If all this sounds like a sort of lukewarm endorsement, it should. The fact remains that email isn't really secure and doesn't seem to be getting any more secure very fast (I'm aware of PGP and its cousins and offspring -- good stuff, but not widely deployed). I think what bothers me here is that the extra email step might give an exaggerated air of security. About the best that can be said in most cases is that if you send an email to a legitimate address, at least the intended recipient is likely to see it, and schemes that rely on this seem to work well enough in practice that they continue to be used.

[Access to email (the receiving side, above) has gradually become more secure.  HTTPS is now pretty standard and two-factor authentication is available.  SPAM and phishing are still significant issues, though SPAM filters seem to have gotten better faster than spammers have gotten better at getting around them.  As to the main point of the article, email seems to be just as much in the loop as it was when I wrote this. --D.H. May 2015]

Are we still on the information superhighway?
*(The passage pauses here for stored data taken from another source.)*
DFT results

ZrO2 in the antipolar Pbca phase with Nb substituting on 12.5% of cation sites and cation vacancies on 3.12% of cation sites compensating the charge, relaxed lattice parameters and positions (zero stress), one Zr27Nb4O64 SQS, no configurational averaging
functional: LDA
remark: not checked against measurements
E − E_Pca2_1: -16.9 meV per formula unit

cation–anion co-doped tetragonal Hf0.5Zr0.5O2 (P42/nmc) with Al on 12.5% of cation sites and F on 6.25% of anion sites, relaxed lattice parameters and positions (zero stress), one Hf14Zr14Al4O60F4 SQS, no configurational averaging
functional: PBEsol
remark: the same calculation in r2SCAN+rVV10 missed its lab check; a more distorted form of the stress-free polar phase is lower; the tetragonal cell is distorted, and is tetragonal only on average
E − E_Pca2_1: -20.8 meV per formula unit

cation–anion co-doped tetragonal HfO2 (P42/nmc) with V on 12.5% of cation sites and N on 6.25% of anion sites, relaxed lattice parameters and positions (zero stress), one Hf28V4O60N4 SQS, no configurational averaging
functional: PBEsol
remark: the same calculation in r2SCAN+rVV10 missed its lab check; the tetragonal cell is distorted, and is tetragonal only on average
E − E_Pca2_1: 5.2 meV per formula unit

antipolar Pbca-Hf0.5Zr0.5O2 with 3.12% of the host cations replaced by lutetium and 3.12% by tantalum, relaxed lattice parameters and positions (zero stress), one Hf15Zr15LuTaO64 SQS, no configurational averaging
functional: LDA
remark: not checked against measurements
E − E_Pca2_1: -16.3 meV per formula unit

{"formula": "methylated a-SiO2 (SiOCH model) with 2.8 Si-CH3 and 1.4 OH per nm²", "case": "tris(dimethylamino)(methyl)silane adsorbed, 1.45 nm² surface unit cell", "xc": "rev-vdW-DF2//r2SCAN+rVV10", "remark": "not checked against measurements; one patch of a glass that a learned potential made; the slab may have a lower form", "adsorption energy for molecular (undissociated) adsorption, negative if favourable [eV]": -0.83}
{"formula": "W(110) (clean surface)", "case": "H2 adsorbed on a full inhibitor layer of hexafluoroacetylacetone (enol) (bound by Hhfac → C5HO2F6* + ½ H2; 2.0 per nm²), 1.48 nm² surface unit cell", "xc": "RPBE//r2SCAN+rVV10", "remark": "r2SCAN+rVV10 missed its lab check on layers' densities and losses; the adsorbed molecule has a nearly broken bond", "adsorption energy for molecular (undissociated) adsorption, negative if favourable [eV]": -0.22}
{"formula": "amorphous Al2O3 with 7.2 OH per nm²", "case": "isopropoxodimethylaluminium adsorbed on a full inhibitor layer of bis(dimethylamino)dimethylsilane (bound by SiMe2(NMe2)2 + H* → SiC4H12N* + C2H7N; 1.8 per nm²), less one molecule per cell,, 1.11 nm² cell", "xc": "HSE06-D3(BJ)//r2SCAN+rVV10", "remark": "not checked against measurements; one patch of a glass that a learned potential made; the slab has a lower form", "adsorption energy for molecular (undissociated) adsorption, negative if favourable [eV]": -2.54}
{"formula": "Cu(111) (clean surface)", "case": "tetrakis(dimethylamido)hafnium adsorbed on a full inhibitor layer of ethanethiol (bound by EtSH → C2H5S* + ½ H2; 6.1 per nm²), less one molecule per cell,, 1.48 nm² surface unit cell", "xc": "optB88-vdW//r2SCAN+rVV10", "remark": "not checked against measurements", "adsorption energy for molecular (undissociated) adsorption, negative if favourable [eV]": -0.96}
{"formula": "a-HfO2 (6.7 OH/nm²)", "case": "HfCl4 adsorbed on a full inhibitor layer of trimethoxy(phenyl)silane (bound by SiPh(OMe)3 + H* → SiC8H11O2* + CH4O; 2.5 per nm²), 1.19 nm² surface unit cell", "xc": "ωB97M-V//r2SCAN+rVV10", "remark": "not checked against measurements; one patch of a glass that a learned potential made", "adsorption energy for molecular (undissociated) adsorption, negative if favourable [eV]": -1.17}
{"formula": "amorphous Si3N4 with surface densities of 4.3 NH2 and 4.3 NH per nm²", "case": "MoO2Cl2 adsorbed on a full inhibitor layer of pivalic acid (bound by tBuCOOH + NH2* → C5H9O2* + NH3; 3.4 per nm²), 1.16 nm² surface unit cell", "xc": "rev-vdW-DF2//r2SCAN+rVV10", "remark": "not checked against measurements; one patch of a glass that a learned potential made; the slab has a lower form", "adsorption energy for molecular (undissociated) adsorption, negative if favourable [eV]": -0.28}
{"formula": "bare Ru(0001)", "case": "tricarbonyl(trimethylenemethane)ruthenium adsorbed on a full inhibitor layer of 1,3-dimethylimidazol-2-ylidene (bound by IMe → C5H7N2* + ½ H2; 3.8 per nm²), less one molecule per cell,, 1.57 nm² cell", "xc": "optB88-vdW//r2SCAN+rVV10", "remark": "not checked against measurements; the adsorbed precursor has a lower state, perhaps behind a barrier", "adsorption energy for molecular (undissociated) adsorption, negative if favourable [eV]": -0.98}
{"formula": "clean TiN(100) surface", "case": "MoO2Cl2 adsorbed on a full inhibitor layer of benzotriazole (bound by benzotriazole → C6H4N3* + ½ H2; 5.0 per nm²), less one molecule per cell,, 1.78 nm² surface unit cell", "xc": "rev-vdW-DF2//r2SCAN+rVV10", "remark": "not checked against measurements; it binds more strongly between the inhibitors; its electronic state is in doubt", "adsorption energy for molecular (undissociated) adsorption, negative if favourable [eV]": -0.37}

Some words and phrases are just plain dated. They were the cat's pajamas back in the day, but now only a square would think they were hep. For all practical purposes they've dropped off the face of the earth into a silent abyss, only to be dragged out when we feel like watching 80s videos, pointing and laughing (*). Which brings me back to the title.

What was the "information superhighway"? As usual, Wikipedia has the relevant citation:
"One of the technologies Vice President Al Gore (**) is pushing is the information superhighway, which will link everyone at home or office to everything else—movies and television shows, shopping services, electronic mail and huge collections of data."
So that happened. Not only that, the analogy to the original superhighways (i.e., the U.S. Interstate system) seems apt. Both are "enabling technologies", valuable not so much for what they do, but for the other technologies and trends they make possible. So why does the term sound so completely dated?

I'd guess there are a couple of reasons. One is that "information superhighway" was never a real geek term. It was a way of explaining the geek stuff to congresspeople who largely didn't care greatly about the technology. They cared about what supporting said technology could bring to their constituents. The interstate system was widely regarded as a Good Thing, so if you could convince people this "internet" stuff was the modern version of that Good Thing you were ahead of the game.

That was probably helpful in congress, but it gave off the impression that only suits and pointy-haired bosses talked about "superhighways". Real geeks talked about networks, client-server architectures, not-so-client-server architectures, RISC vs. CISC and whatever else happened to be floating around at the time. If you wanted to be cool in the dot-com days, you wanted to talk like a geek.

Another reason, perhaps less obvious, is that we don't call superhighways "superhighways" anymore. They're just highways. What's super about them, anyway?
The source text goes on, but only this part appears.